Governing bodies will have to set targets by December 31 for the percentage of pupils achieving five A-C grades at GCSE, at least one GCSE pass and the school's average points score per pupil for those sitting exams in 2000. They will have to publish these in their annual report alongside the actual results attained.
Mr Byers said: "We felt it was particularly important that every school should have a target set for at least one qualification being achieved so no youngster is written off and everyone is given the opportunity to achieve at least one qualification after 11 years of statutory education." Last year 48,000 pupils left school without a formal qualification.
Education authorities will be required to set their own area targets in their education development plan, having regard to individual schools' targets and to the national targets to be announced next month.
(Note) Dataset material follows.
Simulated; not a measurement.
{"formula": "Y3AlGe3", "space_group": "Cmcm", "property": "relaxed structure and formation energy", "method": {"name": "r²SCAN", "program": "dft", "known_error": "On alloys and other crystals with few anions or none in our tests, it missed measured formation enthalpies by 0.05 eV per atom and volumes by 1.5% on average. Its competing phases and elements may have used any of our builds. Put on one zero, their energies agreed within 0.13 meV per atom in nine of ten, but about one magnetic run in fifty ended in another state."}, "notes": ["A learned potential took the relaxation's first steps, and DFT finished it. No distortion of lower symmetry was looked for, except any that an order of spins or orbitals brings, so the crystal may be unstable against one.", "The hull is built from a list of measured and predicted phases of these elements, in the same method. Most of those were relaxed by a learned potential and then loosely by DFT, which in a few left the potential's cell as it was.", "In our tests the cohesive energies of 22 transition metals missed by 0.4 eV per atom on average, and a compound carries its elements' errors in proportion.", "The states at the Fermi level are averaged over about 0.1 eV.", "A label such as Y1 counts that element's sites, in the structure's order.", "The formation energy is relative to hcp Y (ferromagnetic in r²SCAN, unlike the real metal; the moments lower that metal by about 40 meV per Y atom), fcc Al and diamond Ge.", "Our list of phases has no other structure of this formula, so none was compared."], "values": {"formation_energy_eV_per_atom": -0.863, "energy_above_hull_meV_per_atom": 6, "cohesive_energy_eV_per_atom": 4.8, "band_gap_eV": 0.0, "states_at_fermi_level_per_eV_per_atom": 0.48, "unenhanced_sommerfeld_coefficient_mJ_per_K2_per_mol_of_atoms": 1.13, "density_g_per_cm3": 5.6, "volume_Å3_per_atom": 21.68, "magnetic_order": "none", "dimensions_of_bonding": 3, "is_polar": false, "nearest_neighbours_Å": {"Ge–Ge": 2.61, "Al–Ge": 2.68, "Y–Ge": 2.91}, "neighbours": {"Y1": "7 Ge (1 at 2.91, 4 at 3.01 and 2 at 3.18 Å), 2 Al at 3.45 Å and 6 Y (2 at 3.65 and 4 at 3.72 Å)", "Y2": "6 Ge at 2.99 to 3.07 Å, 3 Al (2 at 3.26 and 1 at 3.50 Å) and 5 Y (2 at 3.63, 1 at 3.65 and 2 at 3.72 Å)", "Al": "4 Ge at 2.68 Å and 8 Y (4 at 3.26, 2 at 3.45 and 2 at 3.50 Å)", "Ge1": "2 Ge at 2.61 Å (103° apart) and 7 Y (1 at 2.91, 4 at 2.99 and 2 at 3.18 Å)", "Ge2": "1 Ge at 2.61 Å, 2 Al at 2.68 Å and 6 Y (3 at 3.01, 2 at 3.06 and 1 at 3.07 Å)"}, "lowest_mixture_of_other_formulas": [{"formula": "YGe", "space_group": "Cmcm", "share_of_atoms": 0.571, "formation_energy_eV_per_atom": -0.977, "structure_is_from": "the Materials Project"}, {"formula": "YAlGe", "space_group": "Cmcm", "share_of_atoms": 0.429, "formation_energy_eV_per_atom": -0.724, "structure_is_from": "the Materials Project"}], "energy_above_that_mixture_meV_per_atom": 6}, "structure": {"cell": {"a": 4.147, "b": 10.627, "c": 13.772}, "sites": [["Y", "4c", 0, 0.0183, 0.25], ["Y", "8f", 0, 0.3024, 0.1005], ["Al", "4a", 0, 0, 0], ["Ge", "4c", 0, 0.7447, 0.25], ["Ge", "8f", 0, 0.4091, 0.602]], "relaxed_in": "r²SCAN", "before_relaxation": {"source": "a guess, made by putting other elements into another crystal's structure, and relaxing or resizing it with learned potentials", "space_group": "Cmcm", "cell": {"a": 4.167, "b": 10.597, "c": 13.738}, "sites": [["Y", "4c", 0, 0.0132, 0.25], ["Y", "8f", 0, 0.2964, 0.1004], ["Al", "4a", 0, 0, 0], ["Ge", "4c", 0, 0.7403, 0.25], ["Ge", "8f", 0, 0.412, 0.6019]]}}, "notes_on_the_results": {"notes": ["The relaxed crystal is itself among the listed phases, one built by analogy with a form of Er₃AlGe₃.", "No lower state came from starting with parallel or opposed spins."]}, "run_times": {"relaxation_and_ground_state": ["The learned potential PET-MAD, first guess at the structure, which DFT may not use (14 atoms): 12 s on 4 vCPUs (AMD EPYC).", "r²SCAN single point, 2 runs (14 atoms): 15 s (120 k-points, light settings) and 29 s (40 k-points, spin-polarised) on 4 vCPUs (AMD EPYC).", "r²SCAN single point, 9 runs: from 6 s (14 atoms, 120 k-points, spin-polarised, light settings) to 19 s (28 atoms, 60 k-points, spin-polarised, light settings) on 16 vCPUs (AMD EPYC), summing to 1.9 min.", "r²SCAN relaxation (14 atoms, 180 k-points, 5 steps): 15 s on 16 vCPUs (AMD EPYC).", "r²SCAN single point with band energies (14 atoms, 180 k-points, bands at 147 k-points): 18 s on 16 vCPUs (AMD EPYC).", "Together these used 42 vCPU-minutes."]}}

Those national targets will prove the key to the whole process - setting the agenda for improvement for education authorities and secondary schools in the same way national key stage 2 targets have for primaries.
Mr Byers promised extra funding and guidance for individual schools. Secondaries have suffered declining funding per pupil ever since 1991.
David Hart, general secretary of the National Association of Head Teachers, said: "We have written to all our secondary members advising them not to agree their targets with local authorities. We regard that as bureaucracy gone mad - it's quite inappropriate. "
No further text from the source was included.